I can't count the number of times I've done just that, focused only on the things I've done wrong. After awhile, they've become so much bigger in mind than what I've done right.
It's like when you're practicing a piece of music and you make one minor mistake. You hit one single note wrong amongst all the notes you hit right. Just because you hit one note wrong in a piece doesn't mean you're not a talented musician. It means you're learning.
You can bet that even the most influential composers, the best pianists in the world, and the most popular rock stars all have this in common. Each and every on of them, Bach, Motzart, Reliant K, Hannah Montana, every musician on the face of this planet, every one of them has hit a wrong note at some time. Every one of them messed up a song so badly that they had to start over again. I guarantee you they have. What if they had focused on that one moment? What if they had kept it in the back of their minds? "I was off key in the third verse." "My rhythm was off." "I didn't hit that chord right." Where would they be now? They wouldn't be near as good musicians.

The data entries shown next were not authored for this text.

Relaxed structures: HgO

Biaxial strain was applied to HgO in the (001) plane. Positive strain is tensile. The atoms and the rest of the lattice relaxed, so that the only stress is the imposed one.

HgO (Pnma), relaxed in LDA (VASP):
{"group": "Pnma", "cell": {"a": 6.645, "b": 5.334, "c": 3.465}, "sites": [["Hg", "4c", 0.1163, 0.75, 0.7507], ["O", "4c", 0.1346, 0.25, 0.9024]]}

HgO (Pnma), -2% biaxial strain in the (001) plane, relaxed in HSE06+D3 (VASP):
{"group": "Pnma", "cell": {"a": 6.515, "b": 5.602, "c": 3.698}, "sites": [["Hg", "4c", 0.1129, 0.75, 0.7551], ["O", "4c", 0.1397, 0.25, 0.922]]}

HgO (Pnma), -2% biaxial strain in the (001) plane, relaxed in rVV10 (our DFT code):
{"group": "Pnma", "cell": {"a": 6.632, "b": 5.471, "c": 3.701}, "sites": [["Hg", "4c", 0.1116, 0.75, 0.7503], ["O", "4c", 0.1393, 0.25, 0.9103]]}

HgO (Pnma), -2% biaxial strain in the (001) plane, relaxed in r2SCAN+D3(BJ) (our DFT code):
{"group": "Pnma", "cell": {"a": 6.508, "b": 5.419, "c": 3.623}, "sites": [["Hg", "4c", 0.1107, 0.75, 0.7502], ["O", "4c", 0.14, 0.25, 0.9127]]}

HgO (Pnma), -2% biaxial strain in the (001) plane, relaxed in PBEsol+D3(BJ) (SIESTA) (doubtful: it relaxed to a cell whose proportions differ from the given one's by over 8%):
{"group": "Pnma", "cell": {"a": 6.533, "b": 4.927, "c": 3.495}, "sites": [["Hg", "4c", 0.1177, 0.75, 0.7464], ["O", "4c", 0.1324, 0.25, 0.8386]]}

HgO (Pnma), -1% biaxial strain in the (001) plane, relaxed in HSE06+D3 (VASP):
{"group": "Pnma", "cell": {"a": 6.582, "b": 5.659, "c": 3.66}, "sites": [["Hg", "4c", 0.1143, 0.75, 0.7554], ["O", "4c", 0.1382, 0.25, 0.925]]}

HgO (Pnma), -1% biaxial strain in the (001) plane, relaxed in rVV10 (our DFT code):
{"group": "Pnma", "cell": {"a": 6.7, "b": 5.527, "c": 3.656}, "sites": [["Hg", "4c", 0.1135, 0.75, 0.7514], ["O", "4c", 0.1377, 0.25, 0.9126]]}

HgO (Pnma), -1% biaxial strain in the (001) plane, relaxed in r2SCAN+D3(BJ) (our DFT code):
{"group": "Pnma", "cell": {"a": 6.574, "b": 5.474, "c": 3.581}, "sites": [["Hg", "4c", 0.1128, 0.75, 0.751], ["O", "4c", 0.1382, 0.25, 0.9151]]}

HgO (Pnma), -1% biaxial strain in the (001) plane, relaxed in PBEsol+D3(BJ) (SIESTA) (doubtful: it relaxed to a cell whose proportions differ from the given one's by over 8%):
{"group": "Pnma", "cell": {"a": 6.599, "b": 4.977, "c": 3.457}, "sites": [["Hg", "4c", 0.1189, 0.75, 0.7474], ["O", "4c", 0.1315, 0.25, 0.8445]]}

HgO (Pnma), +1% biaxial strain in the (001) plane, relaxed in HSE06+D3 (VASP):
{"group": "Pnma", "cell": {"a": 6.715, "b": 5.773, "c": 3.592}, "sites": [["Hg", "4c", 0.1168, 0.75, 0.7559], ["O", "4c", 0.1356, 0.25, 0.9322]]}

HgO (Pnma), +1% biaxial strain in the (001) plane, relaxed in rVV10 (our DFT code):
{"group": "Pnma", "cell": {"a": 6.835, "b": 5.639, "c": 3.575}, "sites": [["Hg", "4c", 0.1164, 0.75, 0.7533], ["O", "4c", 0.1352, 0.25, 0.9182]]}

HgO (Pnma), +1% biaxial strain in the (001) plane, relaxed in r2SCAN+D3(BJ) (our DFT code):
{"group": "Pnma", "cell": {"a": 6.707, "b": 5.585, "c": 3.503}, "sites": [["Hg", "4c", 0.1159, 0.75, 0.7524], ["O", "4c", 0.1354, 0.25, 0.9214]]}

HgO (Pnma), +1% biaxial strain in the (001) plane, relaxed in PBEsol+D3(BJ) (SIESTA) (doubtful: it relaxed to a cell whose proportions differ from the given one's by over 8%):
{"group": "Pnma", "cell": {"a": 6.733, "b": 5.077, "c": 3.377}, "sites": [["Hg", "4c", 0.1204, 0.75, 0.749], ["O", "4c", 0.1305, 0.25, 0.8539]]}

HgO (Pnma), +2% biaxial strain in the (001) plane, relaxed in HSE06+D3 (VASP):
{"group": "Pnma", "cell": {"a": 6.781, "b": 5.831, "c": 3.565}, "sites": [["Hg", "4c", 0.1174, 0.75, 0.7561], ["O", "4c", 0.1349, 0.25, 0.9369]]}

HgO (Pnma), +2% biaxial strain in the (001) plane, relaxed in rVV10 (our DFT code):
{"group": "Pnma", "cell": {"a": 6.903, "b": 5.695, "c": 3.539}, "sites": [["Hg", "4c", 0.1176, 0.75, 0.7541], ["O", "4c", 0.1343, 0.25, 0.9216]]}

HgO (Pnma), +2% biaxial strain in the (001) plane, relaxed in r2SCAN+D3(BJ) (our DFT code):
{"group": "Pnma", "cell": {"a": 6.774, "b": 5.64, "c": 3.468}, "sites": [["Hg", "4c", 0.1171, 0.75, 0.7531], ["O", "4c", 0.1343, 0.25, 0.9252]]}

HgO (Pnma), +2% biaxial strain in the (001) plane, relaxed in LDA (VASP):
{"group": "Pnma", "cell": {"a": 6.777, "b": 5.441, "c": 3.387}, "sites": [["Hg", "4c", 0.1188, 0.75, 0.7534], ["O", "4c", 0.1328, 0.25, 0.9092]]}

HgO (Pnma), +2% biaxial strain in the (001) plane, relaxed in PBEsol+D3(BJ) (SIESTA) (doubtful: it relaxed to a cell whose proportions differ from the given one's by over 8%):
{"group": "Pnma", "cell": {"a": 6.799, "b": 5.128, "c": 3.337}, "sites": [["Hg", "4c", 0.1211, 0.75, 0.7498], ["O", "4c", 0.13, 0.25, 0.858]]}

HgO (Pnma), +2% biaxial strain in the (001) plane, other dimensions held, relaxed in HSE06+D3 (VASP):
{"group": "Pnma", "cell": {"a": 6.781, "b": 5.831, "c": 3.627}, "sites": [["Hg", "4c", 0.1168, 0.75, 0.7563], ["O", "4c", 0.1357, 0.25, 0.9428]]}

HgO (Pnma), +2% biaxial strain in the (001) plane, other dimensions held, relaxed in rVV10 (our DFT code):
{"group": "Pnma", "cell": {"a": 6.903, "b": 5.695, "c": 3.614}, "sites": [["Hg", "4c", 0.1167, 0.75, 0.7546], ["O", "4c", 0.1353, 0.25, 0.9292]]}

HgO (Pnma), +2% biaxial strain in the (001) plane, other dimensions held, relaxed in r2SCAN+D3(BJ) (our DFT code):
{"group": "Pnma", "cell": {"a": 6.774, "b": 5.64, "c": 3.54}, "sites": [["Hg", "4c", 0.1162, 0.75, 0.7535], ["O", "4c", 0.1354, 0.25, 0.9325]]}

HgO (Pnma), +2% biaxial strain in the (001) plane, other dimensions held, relaxed in PBEsol+D3(BJ) (SIESTA) (doubtful: it relaxed to a cell whose proportions differ from the given one's by over 8%):
{"group": "Pnma", "cell": {"a": 6.799, "b": 5.128, "c": 3.416}, "sites": [["Hg", "4c", 0.1201, 0.75, 0.751], ["O", "4c", 0.1315, 0.25, 0.8685]]}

In music, if you keep thinking about what you did wrong,if you focus on you flaws and only your flaws, you'll walk away from it. There will be nothing to keep you practicing.
The same goes for life itself. If a person only focuses on what's wrong about them, there will be nothing to keep them living life to it's fullest.

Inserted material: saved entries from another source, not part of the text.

Relaxed structures: WMoGe2Si2

One point defect at a time was put into WMoGe2Si2: Ge-on-Si antisite (next to 5 Ge, 4 Mo and 1 W); Ge vacancy (next to 1 Mo, 5 Si and 4 W); Mo vacancy. The perfect cell has 24 atoms. Its lattice was held, and the atoms relaxed.

WMoGe2Si2 (P4mm), relaxed in r2SCAN (VASP):
{"group": "P4mm", "cell": {"a": 3.265, "c": 8.002}, "sites": [["Ge", "1a", 0, 0, 0.3347], ["Ge", "1b", 0.5, 0.5, 0.8359], ["Mo", "1a", 0, 0, 0.0034], ["Si", "1a", 0, 0, 0.6615], ["Si", "1b", 0.5, 0.5, 0.1612], ["W", "1b", 0.5, 0.5, 0.5034]]}

A neutral Ge-on-Si antisite (next to 5 Ge, 4 Mo and 1 W) in WMoGe2Si2 (P4mm), 24-atom cell, relaxed in r2SCAN (VASP):
{"group": "I4mm", "cell": {"a": 6.531, "c": 16.004}, "sites": [["Ge", "2a", 0, 0, 0.3324], ["Ge", "2a", 0, 0, 0.6683], ["Ge", "2a", 0, 0, 0.833], ["Ge", "4b", 0, 0.5, 0.3322], ["Ge", "8c", 0.2476, 0.2476, 0.0821], ["Mo", "8c", 0.2485, 0.2485, 0.249], ["Si", "2a", 0, 0, 0.17], ["Si", "4b", 0, 0.5, 0.1698], ["Si", "8c", 0.2494, 0.2494, 0.419], ["W", "2a", 0, 0, 0.4972], ["W", "2a", 0, 0, 0.9978], ["W", "4b", 0, 0.5, 0.4985]]}

A neutral Ge-on-Si antisite (next to 5 Ge, 4 Mo and 1 W) in WMoGe2Si2 (P4mm), 24-atom cell, relaxed in PBEsol (GPAW):
{"group": "I4mm", "cell": {"a": 6.504, "c": 16.021}, "sites": [["Ge", "2a", 0, 0, 0.3324], ["Ge", "2a", 0, 0, 0.6683], ["Ge", "2a", 0, 0, 0.8329], ["Ge", "4b", 0, 0.5, 0.3323], ["Ge", "8c", 0.2478, 0.2478, 0.0825], ["Mo", "8c", 0.2485, 0.2485, 0.2491], ["Si", "2a", 0, 0, 0.1699], ["Si", "4b", 0, 0.5, 0.1696], ["Si", "8c", 0.2494, 0.2494, 0.4185], ["W", "2a", 0, 0, 0.4973], ["W", "2a", 0, 0, 0.9978], ["W", "4b", 0, 0.5, 0.4986]]}

A neutral Ge vacancy (next to 1 Mo, 5 Si and 4 W) in WMoGe2Si2 (P4mm), 24-atom cell, relaxed in r2SCAN (VASP):
{"group": "I4mm", "cell": {"a": 6.531, "c": 16.004}, "sites": [["Ge", "2a", 0, 0, 0.8362], ["Ge", "4b", 0, 0.5, 0.3329], ["Ge", "8c", 0.2454, 0.2454, 0.0819], ["Mo", "2a", 0, 0, 0.5019], ["Mo", "2a", 0, 0, 0.9975], ["Mo", "4b", 0, 0.5, 0.4986], ["Si", "2a", 0, 0, 0.183], ["Si", "2a", 0, 0, 0.6672], ["Si", "4b", 0, 0.5, 0.1686], ["Si", "8c", 0.237, 0.237, 0.4155], ["W", "8c", 0.2446, 0.2446, 0.7479]]}

A neutral Ge vacancy (next to 1 Mo, 5 Si and 4 W) in WMoGe2Si2 (P4mm), 24-atom cell, relaxed in PBEsol (GPAW):
{"group": "I4mm", "cell": {"a": 6.504, "c": 16.021}, "sites": [["Ge", "2a", 0, 0, 0.8369], ["Ge", "4b", 0, 0.5, 0.3332], ["Ge", "8c", 0.2451, 0.2451, 0.0818], ["Mo", "2a", 0, 0, 0.5024], ["Mo", "2a", 0, 0, 0.9976], ["Mo", "4b", 0, 0.5, 0.4987], ["Si", "2a", 0, 0, 0.1827], ["Si", "2a", 0, 0, 0.6673], ["Si", "4b", 0, 0.5, 0.1683], ["Si", "8c", 0.2351, 0.2351, 0.4151], ["W", "8c", 0.2448, 0.2448, 0.7481]]}

A neutral Mo vacancy in WMoGe2Si2 (P4mm), 24-atom cell, relaxed in r2SCAN (VASP):
{"group": "I4mm", "cell": {"a": 6.531, "c": 16.004}, "sites": [["Ge", "2a", 0, 0, 0.3336], ["Ge", "2a", 0, 0, 0.8357], ["Ge", "4b", 0, 0.5, 0.333], ["Ge", "8c", 0.2435, 0.2435, 0.0806], ["Mo", "2a", 0, 0, 0.4979], ["Mo", "4b", 0, 0.5, 0.498], ["Si", "2a", 0, 0, 0.1724], ["Si", "2a", 0, 0, 0.668], ["Si", "4b", 0, 0.5, 0.1681], ["Si", "8c", 0.2495, 0.2495, 0.9202], ["W", "8c", 0.2492, 0.2492, 0.7482]]}

A neutral Mo vacancy in WMoGe2Si2 (P4mm), 24-atom cell, relaxed in PBEsol (GPAW):
{"group": "I4mm", "cell": {"a": 6.504, "c": 16.021}, "sites": [["Ge", "2a", 0, 0, 0.3342], ["Ge", "2a", 0, 0, 0.8355], ["Ge", "4b", 0, 0.5, 0.3333], ["Ge", "8c", 0.2431, 0.2431, 0.0805], ["Mo", "2a", 0, 0, 0.4981], ["Mo", "4b", 0, 0.5, 0.4981], ["Si", "2a", 0, 0, 0.1722], ["Si", "2a", 0, 0, 0.6673], ["Si", "4b", 0, 0.5, 0.1678], ["Si", "8c", 0.2483, 0.2483, 0.9202], ["W", "8c", 0.2492, 0.2492, 0.7483]]}

A neutral Mo vacancy in WMoGe2Si2 (P4mm), 24-atom cell, relaxed in PBE (VASP):
{"group": "I4mm", "cell": {"a": 6.563, "c": 16.171}, "sites": [["Ge", "2a", 0, 0, 0.3339], ["Ge", "2a", 0, 0, 0.836], ["Ge", "4b", 0, 0.5, 0.333], ["Ge", "8c", 0.2427, 0.2427, 0.0806], ["Mo", "2a", 0, 0, 0.4976], ["Mo", "4b", 0, 0.5, 0.4977], ["Si", "2a", 0, 0, 0.173], ["Si", "2a", 0, 0, 0.6678], ["Si", "4b", 0, 0.5, 0.1683], ["Si", "8c", 0.2493, 0.2493, 0.9204], ["W", "8c", 0.2492, 0.2492, 0.7479]]}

So why do some of us do this all the time. Oh, don't tell me I'm the only one who does it. Constantly telling myself I'm bad at things so that when I fail it's not so bad. Psychologists would say that the reason we fail when we think we will is because we subconsciously sabotage our success. It's called a self-fulfilling prophecy.
God wants us to know that he loves us just the way we are. We are his royal priesthood. He made us, and, in a way, being down on yourself is kind of like telling God that gravity was a stupid idea. Who are we to question how God made the world? On the same coin, who are we to question how God made us?